## Task goal
Retype the entire listing, keeping every word as it is.

## Information shown

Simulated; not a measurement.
{"formula": "ZrTa3C4", "space_group": "I4/mmm", "property": "surface energy and work function", "of": {"face": "(1 0 0)", "termination": "ZrTa3C4, with ZrTa3C4 at 2.26 Å beneath it as cut"}, "method": {"name": "r²SCAN on a slab", "program": "dft", "known_error": "In our r²SCAN tests, work functions were 0.2 eV too low on average and up to 0.7 (37 faces of 16 crystals), and five elements' mean surface energies within 21% of measurement; compounds' are untested."}, "notes": ["The surface stress is rough: in our test on one face of a metal, it went from 0.8 to 1.9 N/m with the mesh and the thickness.", "The cut breaks 19.6 Ta–Ta (3.19 Å), 19.6 Zr–Ta (3.19 Å), 14.7 Ta–C (2.26 Å) and 4.9 Zr–C (2.26 Å) bonds per nm², for the two new faces together.", "The slab is bare and stoichiometric. A learned potential (PET-OMat) chose its cut and starting positions, from which r²SCAN relaxed it. A reconstruction may have been missed, and no other thickness was tried.", "The values leave out spin–orbit coupling."], "caution": "Some of these results are doubtful; see the notes after them.", "structure": {"cell": {"a": 4.518, "c": 9.025}, "sites": [["Zr", "2a", 0, 0, 0], ["Ta", "2b", 0, 0, 0.5], ["Ta", "4d", 0, 0.5, 0.25], ["C", "4c", 0, 0.5, 0], ["C", "4e", 0, 0, 0.2532]], "relaxed_in": "r²SCAN", "starting_structure": "a calculated one, made by putting other elements into a structure from the Materials Project or the Crystallography Open Database and relaxing it with the learned potential PET-OMat", "slab": {"atoms": 40, "thickness_A": 11.3, "surface_cell": {"a": 4.52, "b": 9.03, "gamma": 90.0}}}, "values": {"surface_energy_J_per_m2": 1.7, "work_function_eV": 3.32, "tensile_surface_stress_averaged_over_directions_N_per_m": 3.9, "outer_atoms_move_out_from_slab_middle_A": {"C": 0.02, "Ta": -0.17, "Zr": 0.04}}, "ground_state": {"method": "r²SCAN", "program": "dft", "energy_above_hull_meV_per_atom": 17, "magnetic_order": "none"}, "notes_on_the_results": {"notes": ["The final run, on a finer mesh than the relaxation's, leaves forces of up to 0.10 eV/Å, so the moves are rough."]}, "run_times": {"this_property": ["The learned potential PET-OMat, first guess at the structure, which DFT may not use (8 atoms): 8 s on 4 vCPUs (Intel Xeon).", "The learned potential PET-OMat, screening and relaxations of candidate slabs, 3 runs (at most 112 atoms): from 24 s (1 face) to 84 s (12 faces) on 16 vCPUs, summing to 2.5 min.", "r²SCAN relaxation in a fixed cell (40 atoms, 32 k-points, cell with vacuum, 7 steps): 2.2 min on 4 vCPUs (Intel Xeon 6975P-C).", "r²SCAN single point, 3 runs: from 31 s (8 atoms, 2,160 k-points) to 2.5 min (40 atoms, 72 k-points, cell with vacuum) on 4 vCPUs, summing to 4.3 min.", "r²SCAN relaxation in a fixed cell, 2 runs (24 atoms, 64 k-points, cell with vacuum): 18 s (5 steps) and 30 s (7 steps) on 16 vCPUs (AMD EPYC).", "r²SCAN single point, 2 runs (24 atoms, 144 k-points, cell with vacuum): 15 to 27 s each on 16 vCPUs (AMD EPYC).", "r²SCAN single point (8 atoms, 2,448 k-points): 42 s on 4 vCPUs (AMD EPYC).", "Together these used 94 vCPU-minutes.", "These runs were for 3 cuts of its faces together."]}}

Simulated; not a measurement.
{"formula": "C7H12N12O4S", "space_group": "P-1", "property": "band gap", "method": {"name": "HSE06, without phonons or spin–orbit coupling, but for the values that name the coupling", "program": "dft", "known_error": ""}, "notes": ["Coordinates of k are in the reciprocal axes of the conventional cell."], "structure": {"cell": {"a": 7.162, "b": 7.681, "c": 13.054, "alpha": 81.56, "beta": 86.93, "gamma": 78.13}, "sites": [["C", "2i", 0.0037, 0.2487, 0.0244], ["C", "2i", 0.0481, 0.7503, 0.0802], ["C", "2i", 0.0754, 0.8046, 0.8805], ["C", "2i", 0.179, 0.3047, 0.1466], ["C", "2i", 0.2053, 0.5321, 0.5502], ["C", "2i", 0.2366, 0.8877, 0.8551], ["C", "2i", 0.3294, 0.8233, 0.4487], ["H", "2i", 0.0117, 0.208, 0.2735], ["H", "2i", 0.0985, 0.4813, 0.6023], ["H", "2i", 0.2193, 0.4701, 0.4793], ["H", "2i", 0.2556, 0.365, 0.9887], ["H", "2i", 0.2519, 0.9151, 0.6889], ["H", "2i", 0.3019, 0.8614, 0.0713], ["H", "2i", 0.2988, 0.968, 0.4241], ["H", "2i", 0.3418, 0.5094, 0.5876], ["H", "2i", 0.3509, 0.4163, 0.835], ["H", "2i", 0.3565, 0.7551, 0.3803], ["H", "2i", 0.4478, 0.7827, 0.5021], ["H", "2i", 0.4926, 0.5112, 0.8804], ["O", "2i", 0.1106, 0.8535, 0.6145], ["O", "2i", 0.2262, 0.2888, 0.3457], ["O", "2i", 0.3901, 0.4446, 0.8992], ["O", "2i", 0.4717, 0.4155, 0.3119], ["N", "2i", 0.036, 0.2308, 0.1939], ["N", "2i", 0.0445, 0.711, 0.2455], ["N", "2i", 0.0491, 0.3106, 0.8371], ["N", "2i", 0.1607, 0.3148, 0.0437], ["N", "2i", 0.1918, 0.7813, 0.2168], ["N", "2i", 0.1968, 0.8066, 0.1135], ["N", "2i", 0.3003, 0.9384, 0.7592], ["N", "2i", 0.3219, 0.3678, 0.1809], ["N", "2i", 0.3379, 0.356, 0.2835], ["N", "2i", 0.3437, 0.9359, 0.922], ["N", "2i", 0.4468, 0.0184, 0.7663], ["N", "2i", 0.4714, 0.016, 0.8642], ["S", "2i", 0.1203, 0.7683, 0.5149]], "relaxed_in": "r²SCAN+rVV10", "starting_structure": "a measured one from the Crystallography Open Database"}, "values": {"band_gap_eV": 3.55, "gap_type": "indirect", "valence_top_at": "zone-boundary point k = (0.5, 0, 0)", "conduction_bottom_at": "zone-boundary point k = (0, 0.5, 0)", "least_direct_gap_eV": 3.62, "least_direct_gap_at": "zone-boundary point k = (0.5, 0.5, 0)", "band_gap_with_spin_orbit_eV": 3.55}, "ground_state": {"method": "r²SCAN+rVV10", "program": "dft", "energy_above_hull_meV_per_atom": 336, "band_gap_eV": 2.72, "magnetic_order": "none"}, "notes_on_the_results": {"notes": ["Spin–orbit coupling doesn't change the gap in r²SCAN on this structure, and so is taken not to change HSE06's."]}, "run_times": {"this_property": ["HSE06 single point with band energies (72 atoms, 18 k-points, bands at 7 k-points): 83 s on 32 vCPUs (Intel Xeon).", "r²SCAN single point, 2 runs (72 atoms): 16 s (18 k-points) and 46 s (60 k-points) on 16 vCPUs (Intel Xeon).", "r²SCAN single point with band energies, 3 runs (72 atoms, 18 k-points): from 17 s (bands at 15 k-points) to 83 s (bands at 66 k-points) on 16 vCPUs, summing to 2.0 min.", "r²SCAN+SOC single point with band energies (72 atoms, 18 k-points, with a search for the band edges over many further k-points): 54 s on 16 vCPUs (Intel Xeon).", "Together these used 1.8 vCPU-hours.", "Of these, the runs added for a study of the band edges with spin–orbit coupling (methods run: r²SCAN, r²SCAN+SOC) used 62 vCPU-minutes.", "A calculation may also rest on runs that weren't added for it."]}}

## Expected answer
Simulated; not a measurement.
{"formula": "ZrTa3C4", "space_group": "I4/mmm", "property": "surface energy and work function", "of": {"face": "(1 0 0)", "termination": "ZrTa3C4, with ZrTa3C4 at 2.26 Å beneath it as cut"}, "method": {"name": "r²SCAN on a slab", "program": "dft", "known_error": "In our r²SCAN tests, work functions were 0.2 eV too low on average and up to 0.7 (37 faces of 16 crystals), and five elements' mean surface energies within 21% of measurement; compounds' are untested."}, "notes": ["The surface stress is rough: in our test on one face of a metal, it went from 0.8 to 1.9 N/m with the mesh and the thickness.", "The cut breaks 19.6 Ta–Ta (3.19 Å), 19.6 Zr–Ta (3.19 Å), 14.7 Ta–C (2.26 Å) and 4.9 Zr–C (2.26 Å) bonds per nm², for the two new faces together.", "The slab is bare and stoichiometric. A learned potential (PET-OMat) chose its cut and starting positions, from which r²SCAN relaxed it. A reconstruction may have been missed, and no other thickness was tried.", "The values leave out spin–orbit coupling."], "caution": "Some of these results are doubtful; see the notes after them.", "structure": {"cell": {"a": 4.518, "c": 9.025}, "sites": [["Zr", "2a", 0, 0, 0], ["Ta", "2b", 0, 0, 0.5], ["Ta", "4d", 0, 0.5, 0.25], ["C", "4c", 0, 0.5, 0], ["C", "4e", 0, 0, 0.2532]], "relaxed_in": "r²SCAN", "starting_structure": "a calculated one, made by putting other elements into a structure from the Materials Project or the Crystallography Open Database and relaxing it with the learned potential PET-OMat", "slab": {"atoms": 40, "thickness_A": 11.3, "surface_cell": {"a": 4.52, "b": 9.03, "gamma": 90.0}}}, "values": {"surface_energy_J_per_m2": 1.7, "work_function_eV": 3.32, "tensile_surface_stress_averaged_over_directions_N_per_m": 3.9, "outer_atoms_move_out_from_slab_middle_A": {"C": 0.02, "Ta": -0.17, "Zr": 0.04}}, "ground_state": {"method": "r²SCAN", "program": "dft", "energy_above_hull_meV_per_atom": 17, "magnetic_order": "none"}, "notes_on_the_results": {"notes": ["The final run, on a finer mesh than the relaxation's, leaves forces of up to 0.10 eV/Å, so the moves are rough."]}, "run_times": {"this_property": ["The learned potential PET-OMat, first guess at the structure, which DFT may not use (8 atoms): 8 s on 4 vCPUs (Intel Xeon).", "The learned potential PET-OMat, screening and relaxations of candidate slabs, 3 runs (at most 112 atoms): from 24 s (1 face) to 84 s (12 faces) on 16 vCPUs, summing to 2.5 min.", "r²SCAN relaxation in a fixed cell (40 atoms, 32 k-points, cell with vacuum, 7 steps): 2.2 min on 4 vCPUs (Intel Xeon 6975P-C).", "r²SCAN single point, 3 runs: from 31 s (8 atoms, 2,160 k-points) to 2.5 min (40 atoms, 72 k-points, cell with vacuum) on 4 vCPUs, summing to 4.3 min.", "r²SCAN relaxation in a fixed cell, 2 runs (24 atoms, 64 k-points, cell with vacuum): 18 s (5 steps) and 30 s (7 steps) on 16 vCPUs (AMD EPYC).", "r²SCAN single point, 2 runs (24 atoms, 144 k-points, cell with vacuum): 15 to 27 s each on 16 vCPUs (AMD EPYC).", "r²SCAN single point (8 atoms, 2,448 k-points): 42 s on 4 vCPUs (AMD EPYC).", "Together these used 94 vCPU-minutes.", "These runs were for 3 cuts of its faces together."]}}

Simulated; not a measurement.
{"formula": "C7H12N12O4S", "space_group": "P-1", "property": "band gap", "method": {"name": "HSE06, without phonons or spin–orbit coupling, but for the values that name the coupling", "program": "dft", "known_error": ""}, "notes": ["Coordinates of k are in the reciprocal axes of the conventional cell."], "structure": {"cell": {"a": 7.162, "b": 7.681, "c": 13.054, "alpha": 81.56, "beta": 86.93, "gamma": 78.13}, "sites": [["C", "2i", 0.0037, 0.2487, 0.0244], ["C", "2i", 0.0481, 0.7503, 0.0802], ["C", "2i", 0.0754, 0.8046, 0.8805], ["C", "2i", 0.179, 0.3047, 0.1466], ["C", "2i", 0.2053, 0.5321, 0.5502], ["C", "2i", 0.2366, 0.8877, 0.8551], ["C", "2i", 0.3294, 0.8233, 0.4487], ["H", "2i", 0.0117, 0.208, 0.2735], ["H", "2i", 0.0985, 0.4813, 0.6023], ["H", "2i", 0.2193, 0.4701, 0.4793], ["H", "2i", 0.2556, 0.365, 0.9887], ["H", "2i", 0.2519, 0.9151, 0.6889], ["H", "2i", 0.3019, 0.8614, 0.0713], ["H", "2i", 0.2988, 0.968, 0.4241], ["H", "2i", 0.3418, 0.5094, 0.5876], ["H", "2i", 0.3509, 0.4163, 0.835], ["H", "2i", 0.3565, 0.7551, 0.3803], ["H", "2i", 0.4478, 0.7827, 0.5021], ["H", "2i", 0.4926, 0.5112, 0.8804], ["O", "2i", 0.1106, 0.8535, 0.6145], ["O", "2i", 0.2262, 0.2888, 0.3457], ["O", "2i", 0.3901, 0.4446, 0.8992], ["O", "2i", 0.4717, 0.4155, 0.3119], ["N", "2i", 0.036, 0.2308, 0.1939], ["N", "2i", 0.0445, 0.711, 0.2455], ["N", "2i", 0.0491, 0.3106, 0.8371], ["N", "2i", 0.1607, 0.3148, 0.0437], ["N", "2i", 0.1918, 0.7813, 0.2168], ["N", "2i", 0.1968, 0.8066, 0.1135], ["N", "2i", 0.3003, 0.9384, 0.7592], ["N", "2i", 0.3219, 0.3678, 0.1809], ["N", "2i", 0.3379, 0.356, 0.2835], ["N", "2i", 0.3437, 0.9359, 0.922], ["N", "2i", 0.4468, 0.0184, 0.7663], ["N", "2i", 0.4714, 0.016, 0.8642], ["S", "2i", 0.1203, 0.7683, 0.5149]], "relaxed_in": "r²SCAN+rVV10", "starting_structure": "a measured one from the Crystallography Open Database"}, "values": {"band_gap_eV": 3.55, "gap_type": "indirect", "valence_top_at": "zone-boundary point k = (0.5, 0, 0)", "conduction_bottom_at": "zone-boundary point k = (0, 0.5, 0)", "least_direct_gap_eV": 3.62, "least_direct_gap_at": "zone-boundary point k = (0.5, 0.5, 0)", "band_gap_with_spin_orbit_eV": 3.55}, "ground_state": {"method": "r²SCAN+rVV10", "program": "dft", "energy_above_hull_meV_per_atom": 336, "band_gap_eV": 2.72, "magnetic_order": "none"}, "notes_on_the_results": {"notes": ["Spin–orbit coupling doesn't change the gap in r²SCAN on this structure, and so is taken not to change HSE06's."]}, "run_times": {"this_property": ["HSE06 single point with band energies (72 atoms, 18 k-points, bands at 7 k-points): 83 s on 32 vCPUs (Intel Xeon).", "r²SCAN single point, 2 runs (72 atoms): 16 s (18 k-points) and 46 s (60 k-points) on 16 vCPUs (Intel Xeon).", "r²SCAN single point with band energies, 3 runs (72 atoms, 18 k-points): from 17 s (bands at 15 k-points) to 83 s (bands at 66 k-points) on 16 vCPUs, summing to 2.0 min.", "r²SCAN+SOC single point with band energies (72 atoms, 18 k-points, with a search for the band edges over many further k-points): 54 s on 16 vCPUs (Intel Xeon).", "Together these used 1.8 vCPU-hours.", "Of these, the runs added for a study of the band edges with spin–orbit coupling (methods run: r²SCAN, r²SCAN+SOC) used 62 vCPU-minutes.", "A calculation may also rest on runs that weren't added for it."]}}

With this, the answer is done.